Eighty years after Nazi aggression led to the outbreak of the Second World War, Michael Alexander looks at the indelible links between Poland and Scotland that were strengthened during the devastating conflict and its aftermath.
When the opening shots of the Second World War were fired on September 1, 1939, it was Polish blood that spilled in abundance first.
The Nazi invasion from the west, which began one week after the signing of the Molotov-Ribbentrop Pact between Germany and the Soviet Union, saw the Soviet Union invade Poland from the east on September 17.
While Britain and France declared war on Germany in support of their Polish ally on September 3, in the end their immediate aid to Poland was limited and on October 6, after more than a month of fierce fighting, the Germans and Soviets annexed Poland under the terms of the German-Soviet Frontier Treaty.
Hundreds of thousands of Poles died in those opening salvos and during the six years of war that followed, around six million Polish citizens perished.
However, the spirit of Poland was far from extinguished, and when a Polish government in-exile was set up and continued to be one of the Allies, one of the areas where it’s presence could be felt most was here on the east coast of Scotland.
Today the legacy of those exiled Polish soldiers can be seen in the mosaic on the town hall of St Andrews which commemorates the large number of Polish troops stationed in the area after the capitulation of Poland and it is remembered through the General Sikorski bust in St Andrews’ Kinburn Park.

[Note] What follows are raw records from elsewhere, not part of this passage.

formula, space group, system, method, remark, result
85.2Lu2O3-14.8SiO2 glass (mol%), -, -, ML-r2SCAN with HSE06's shift, a learned potential made the glass; this method failed a lab check, predicted Tauc gap 5.09 eV
RbCuAu2Se2, #12, -, ML-r2SCAN+rVV10, -, mean electron mass 0.38 electron masses
monolayer MoS2 on NbS2, -, -, ML-r2SCAN+rVV10, -, unrelaxed work of separation 0.32 J/m²
Pm-3m KMgF3(100) on P21/c LaVO4(001), -, -, ML-r2SCAN+rVV10 with HSE06 band edges, -, valence offset (film less substrate) -1.50 eV
Rb6Zr3In14Te6As16, #34, -, ML-HSEsol, -, electronic permittivity 8.5
GaP1−xSbx (x = 0.6875)/AlAs1−xSbx (x = 0.8125) heterojunction on a (110) InP substrate, -, -, ML-HSE06 with spin–orbit coupling, this method failed a lab check, hole barrier from the first layer into the second 0.18 eV
InAs/AlAs0.25P0.3125Sb0.4375 heterojunction on a (001) InP substrate, -, -, ML-HSE06 with spin–orbit coupling, this method failed a lab check, electron barrier from the first layer into the second 0.86 eV
MgPd2Au2, #12, -, ML-r2SCAN, -, plasma frequency 6.02 eV
Mg2ZrBe3RuPt, #216, -, ML-r2SCAN, -, electronic permittivity 19.7
TaNbInBiO8, Pm, -, ML-r2SCAN, -, mean electron mass 1.13 electron masses
amorphous Si35Se52S13, -, -, an ML model of a learned potential, -, density 2.76 g/cm³
La3PrS6, #36, Pr(La) defect, ML-DD-RSH-CAM, further charges may be stable; 4f levels left out, transition level above valence band (+1/0) 0.36 eV
"amorphous SiO2/HfO2 with an oxide layer of Bi, at 3.6×10¹⁴ cations/cm²", -, -, ML-r2SCAN, a learned potential made the glass; this method failed a lab check; the HfO2 is largely crystalline, threshold shift -0.719 V
Ba2MgNbO6, #12, -, ML-r2SCAN, -, energy of formation -2.96 eV per atom
1L WS2/RuAl(110), -, -, ML-r2SCAN+rVV10 with HSE06 band edges, this method failed a lab check, electron barrier 0.84 eV
Mn9As2Se6, #25, S(i) defect, "an ML model of the study of a defect (r2SCAN, against HSE06's band edges, with one trapped carrier's self-interaction removed)", further charges may be stable, "defect's formation energy in mid-gap, under the growth that favours it 1.75 eV"
Cs2NaCuS7, #14, temperature: 300, ML-r2SCAN+rVV10, -, mean lattice thermal conductivity with one isotope of each element at 300 K by the Boltzmann equation in r2SCAN 0.48 W/(m K)
PdTeO2, #166, -, ML-r2SCAN, -, plasma frequency 4.65 eV
Co72Te18Ni10 glass, -, -, ML-r2SCAN, a learned potential made the glass, formation energy 0.12 eV/atom
K3(CO3)F, R-3c, -, ML-HSE06, -, electronic permittivity 2.13
HfZn2 on Si(111), -, -, ML-r2SCAN with HSE06 band edges, this method failed a lab check, electron barrier 0.37 eV
Cs4La6LuSn2Au10, P-3m1, -, ML-r2SCAN, -, predicted band gap 0.00 eV
Cd2Se3S, P21, -, ML-r2SCAN+rVV10, -, shear modulus 23.1 GPa
LaS/CdZnTe2(001), -, -, ML-r2SCAN, -, interface energy -0.15 J/m²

It is recalled through the memorial sculpture created by world-renowned artist David Mach at Leven to commemorate the 1st Independent Polish Parachute Brigade being stationed nearby, through the Polish War Graves at the Jeanfield and Wellshill cemetery in Perth and through the remnants of the anti-tank defences that were constructed by Poles and still line the east coast of Courier Country almost 80 years after fears of a Nazi invasion of Britain.

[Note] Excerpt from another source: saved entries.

ML-r2SCAN+rVV10 gives the (0001) Gd2SnI2 surface (R-3m) an ionization potential of 4.37 eV.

# Estimates from a network trained on simulations for materials that may not exist (not simulated directly)

Crystal & Method & Remark & Unrelaxed work of separation [J m⁻²] \\
\hline
Sb$_3$Al on top of a-Al$_2$O$_3$ & ML-r2SCAN & a learned potential made the glass & 0.9 \\
largely disordered SrTi on top of a-ZrO$_2$, with 2 interfacial O atoms per nm² & ML-r2SCAN & a learned potential made the glass & 4.1 \\
Au$_3$Ta on top of a-HfO$_2$, with 4.5 interfacial O atoms per nm² & ML-r2SCAN & a learned potential made the glass & 3.2 \\
largely disordered Tl$_3$Zr on top of a-HfSiO$_4$ & ML-r2SCAN & a learned potential made the glass & 0.8 \\
W$_3$Ni on top of a-HfO$_2$, with 4.5 interfacial O atoms per nm² & ML-r2SCAN & a learned potential made the glass & 3.1 \\
Co3Rh on amorphous ZrO2 with 7 O/nm² between them & ML-r2SCAN & a learned potential made the glass & 2.5 \\
BeHf on top of a-ZrO$_2$ & ML-r2SCAN & a learned potential made the glass & 4.3 \\
Os$_3$Ba on top of a-Al$_2$O$_3$ & ML-r2SCAN & a learned potential made the glass & 1.5 \\
crystalline Hf3MoC4 on amorphous HfO2 with 7 O/nm² between them & ML-r2SCAN & a learned potential made the glass & 3.0 \\
AlPd on top of a-SiO$_2$ & ML-r2SCAN & a learned potential made the glass & 0.5 \\
largely disordered Nb$_3$Bi on top of a-HfO$_2$, with 4.5 interfacial O atoms per nm² & ML-r2SCAN & a learned potential made the glass & 2.8 \\
largely disordered GaZr on top of a-SiO$_2$ & ML-r2SCAN & a learned potential made the glass & 1.8 \\
SbTi on top of a-ZrO$_2$ & ML-r2SCAN & a learned potential made the glass & 1.6 \\
crystalline MoTiN2 on amorphous HfO2 with 2 O/nm² between them & ML-r2SCAN & a learned potential made the glass & 3.5 \\
AlRu on top of a-Al$_2$O$_3$, with 2 interfacial O atoms per nm² & ML-r2SCAN & a learned potential made the glass & 2.3 \\
Hf$_3$Ni on top of a-Al$_2$O$_3$, with 7 interfacial O atoms per nm² & ML-r2SCAN & a learned potential made the glass & 2.9 \\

It opened a new chapter linking Scotland and Poland which dated back centuries to the days of the Hanseatic League.
However, the Polish links also live on in our area today through the descendants of the many Poles who stayed on after the war and through the stories which are now part of Scotland’s own cultural history.
Cupar in Fife is one such place where renewed efforts have been made in recent years to remember the exiled Polish soldiers who were stationed there during the war.
At midday every day for hundreds of years, a trumpet call has sounded from the famous tower of St Mary’s Church in the Polish city of Krakow – and it still does.
The five-note traditional anthem, dating back to at least 1392, was traditionally a signal to mark the opening and closing of the city gates at dawn and dusk.
But when the Nazis overran Poland in September 1939, they tried to stamp out every Polish tradition – including the playing of the trumpet call.
Hundreds of miles away from Krakow, however, the trumpet call continued to sound each day throughout the war as exiled members of the Polish Army, stationed in Cupar from October 1941 until 1946, took to the tower of the town’s Corn Exchange each day to honour their homeland.
The aim was to remind their Allies of the common aim to defeat the enemy and restore the ancient customs of Poland and other lands.
The indelible links between Poland and Scotland, which date back centuries, were remembered at a special event held in Cupar in January 2017.
Polish military persons stationed in Cupar included the 1st Polish Rifle Brigade and an ambulance section which was billeted to the Lodge No 19 building at 72 Bonnygate.
Soldiers were also billeted to the former Cura’s fish and chip shop at the foot of Lady Wynd – now occupied by the Caspian fast food takeaway.
It was Polish soldiers who built invasion stop defences between Newburgh and Dysart, beach defences in Tentsmuir, and guarded German Prisoners of War.
Other Poles – unable to return home – came to the area after the war as “displaced persons” with many being temporarily based at the Annsmuir Displaced Persons’ Camp, Ladybank.
Some 72,000 Polish troops came to Scotland and there were 2,500 Polish-Scottish marriages as a result.
Unfortunately, the defeat of the Nazis in 1945 did not bring about Polish freedom. Poland was “liberated” by the Soviet Union, which installed a repressive communist regime there. Poland would be trapped behind the Iron Curtain until the Polish people finally threw off Communist rule in the 1980s.
However, with memorials already established in St Andrews, Leven and elsewhere, there’s been a growing realisation of the contribution and legacy left by the Poles in the area.
It’s a debate that has grown since Poland joined the European Union in 2004 when a new generation of young Poles moving to the area – making Scotland their home.
And it’s a relationship that’s taken on new relevance as Scotland, which overwhelmingly voted to stay part of the EU, considers its place in a post-Brexit world.